▶ _Work request 1_
Using the article on the Boyer 2030 Commission blueprint, answer these short questions.
(a) In what year was the Association for Undergraduate Education at Research Universities formed?
(b) What position does Bill Hart-Davidson hold?
(c) In which publication did the article by Fritzsche, Hart-Davidson, and Long appear?
▶ _Work request 2_
Check each statement against the article on the Boyer 2030 Commission blueprint; reply yes if it agrees or no if it does not, and quote the deciding words exactly.
(a) The report asks research universities to treat equity as less important than excellence.
(b) The nation's doctoral universities with high and very high research activity number 266.
(c) The article by Fritzsche, Hart-Davidson, and Long was published in May 2021.
▶ _Work request 3_
List the three core institutional values that the article on the Boyer 2030 Commission blueprint names in describing the Charting Pathways of Intellectual Leadership initiative.

College of Arts & Letters Part of National Blueprint for Advancing College Equity and Excellence

As a member of the Boyer 2030 Commission, Kathleen Fitzpatrick, Director of Digital Humanities and Professor of English at Michigan State University, participated in the development of a national blueprint for undergraduate education at U.S. research universities.

This new blueprint, created to address persistent equity gaps in undergraduate educational outcomes, recently was released by the Boyer 2030 Commission in an effort to advance equity, student success, and excellence in undergraduate education at research universities in the United States. This comprehensive report, titled The Equity-Excellence Imperative: A 2030 Blueprint for Undergraduate Education at U.S. Research Universities, calls upon research universities to make equity a top priority, equally important to excellence.

A picture of a woman with short hair and glasses wearing a black blazer.
Dr. Kathleen Fitzpatrick

The Boyer 2030 Commission report states that “excellence and equity are inextricably entwined, such that excellence without equity (privilege reproducing privilege) is not true excellence, and equity (mere access) without excellence is unfulfilled promise.”

“The equity/excellence imperative has to do with our ability to serve all of our students as well as we possibly can,” Fitzpatrick said.

The Boyer 2030 Commission, through the Association for Undergraduate Education at Research Universities (formed in 2000), is a diverse group of renowned leaders whose experience and expertise provide distinctive perspectives on undergraduate education at the nation’s 266 doctoral universities characterized by high and very high research activity (as defined by the Carnegie Classification). Members of the commission are part of research universities that serve millions of undergraduate students annually in ways distinct from liberal arts colleges, regional and comprehensive universities, community, and technical colleges.

“The equity/excellence imperative has to do with our ability to serve all of our students as well as we possibly can.”

Kathleen Fitzpatrick, Director of Digital Humanities and Professor of English

Included in the Boyer 2030 Commission report is the Charting Pathways of Intellectual Leadership initiative in the College of Arts & Letters at Michigan State University that is led by Sonja Fritzsche, Associate Dean of Academic Personnel and Administration; Bill Hart-Davidson, Associate Dean of Research and Graduate Education; and Christopher P. Long, Dean of the College of Arts & Letters and Dean of the Honors College. This initiative is designed to expand the kind of scholarship and research that aligns the process of promotion and advancement for faculty with the core institutional values of public engagement, transformative teaching, and transdisciplinary research.

An article on this initiative, written by Fritzsche, Hart-Davidson, and Long, titled Charting Pathways of Intellectual Leadership: An Initiative for Transformative Personal and Institutional Change and published in Change: The Magazine of Higher Learning in May 2022, was referenced as part of the Faculty Rewards and Structure provocation in the Boyer 2030 Commission report that explores how to recognize, support, and reward faculty across all appointment types for the expertise and dedication they bring to achieving equitable, excellent undergraduate education.

One of the strategies listed for doing this was taken from that article which recommends “undertaking careful, intentional efforts to restructure the faculty for the future, with equity and respect for the many varied contributions of faculty an essential through-line.”

▶ _Information shown_
MgTa2S4 (Imm2), (010) surface, from the bulk band edges / ML-HSE06 hybrid DFT / ionisation energy 4.23 eV
junction between InPSb (12.5% Sb) and In0.1875Al0.8125As0.75Sb0.25 (substrate: AlAs(110)) / ML-HSE06+SOC (remark: this method failed a lab check) / valence band offset (InP0.875Sb0.125 relative to In0.1875Al0.8125As0.75Sb0.25) 0.06 eV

Predictions of a model fitted to DFT (not calculations):

According to ML-r²SCAN+rVV10, CsNa2LiCl4 in Cmcm has an energy offset between the first and second valence bands of 0.002 eV.

At the ML-r2SCAN meta-GGA level, cesium hexafluorovanadate(V) (CsVF6) in C2/m, no. 12 shows an energy offset between the first and second valence bands of 0.013 eV.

ZrO₂ (001) (P4₂/nmc) on top of BN (110) (F4̄3m); ML-r2SCAN+rVV10 (remark: this method failed a lab check); work of separation per unit area: 2.08 J/m²
TaC (100) (Fm3̄m) on a V₂Se₉ (110) (C2/c) substrate; ML-r2SCAN+rVV10 with HSE06 band edges (remark: this method failed a lab check); E_c − E_F at the interface: 0.65 eV
BaGaCr₂O₈ [P3̄, no. 147]; ML-r2SCAN+U; Drude plasma frequency: 0.65 eV
amorphous Hf₀.₆Mg₀.₄O₁.₆ in contact with single-layer MoS₂; ML-r2SCAN with hybrid band edges (remark: a learned potential made the glass; this method failed a lab check); conduction-band offset ΔE_c (barrier for electrons): 2.90 eV
VNi2 on Ge(001); ML-r2SCAN with HSE06 band edges (remark: this method failed a lab check); E_c − E_F at the interface: 0.57 eV
Ti₄CuAu₃ [P4mm, no. 99], (110) facet; ML-RPBE; DFT (RPBE) adsorption energy for N*: -2.11 eV
amorphous Ge42Al36Tb22 oxide; ML-DFT (r2SCAN) (remark: a learned potential made the glass); E_form: -2.76 eV/atom
Ti2In5 on SiGe(110); ML-DFT (r2SCAN); interfacial energy γ: 0.79 J/m²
Estimates, from a fitted model

compound | ML-estimated average atomic volume [Å³]
Eu₃O₅Zn | 13.84
Ba₇C₁₅Nb₆ | 18.75
CsK2LaCl6 (space group C2/c) | 34.6
KCaZn2B2BrO6 | 15.26
As₂CdCl₂H₁₆O₉Si₅ | 12.70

▶ _Final answer 1_
(a) 2000
(b) Associate Dean of Research and Graduate Education
(c) Change: The Magazine of Higher Learning

▶ _Final answer 2_
(a) No: "make equity a top priority, equally important to excellence"
(b) Yes: "the nation’s 266 doctoral universities characterized by high and very high research activity"
(c) No: "published in Change: The Magazine of Higher Learning in May 2022"

▶ _Final answer 3_
- public engagement
- transformative teaching
- transdisciplinary research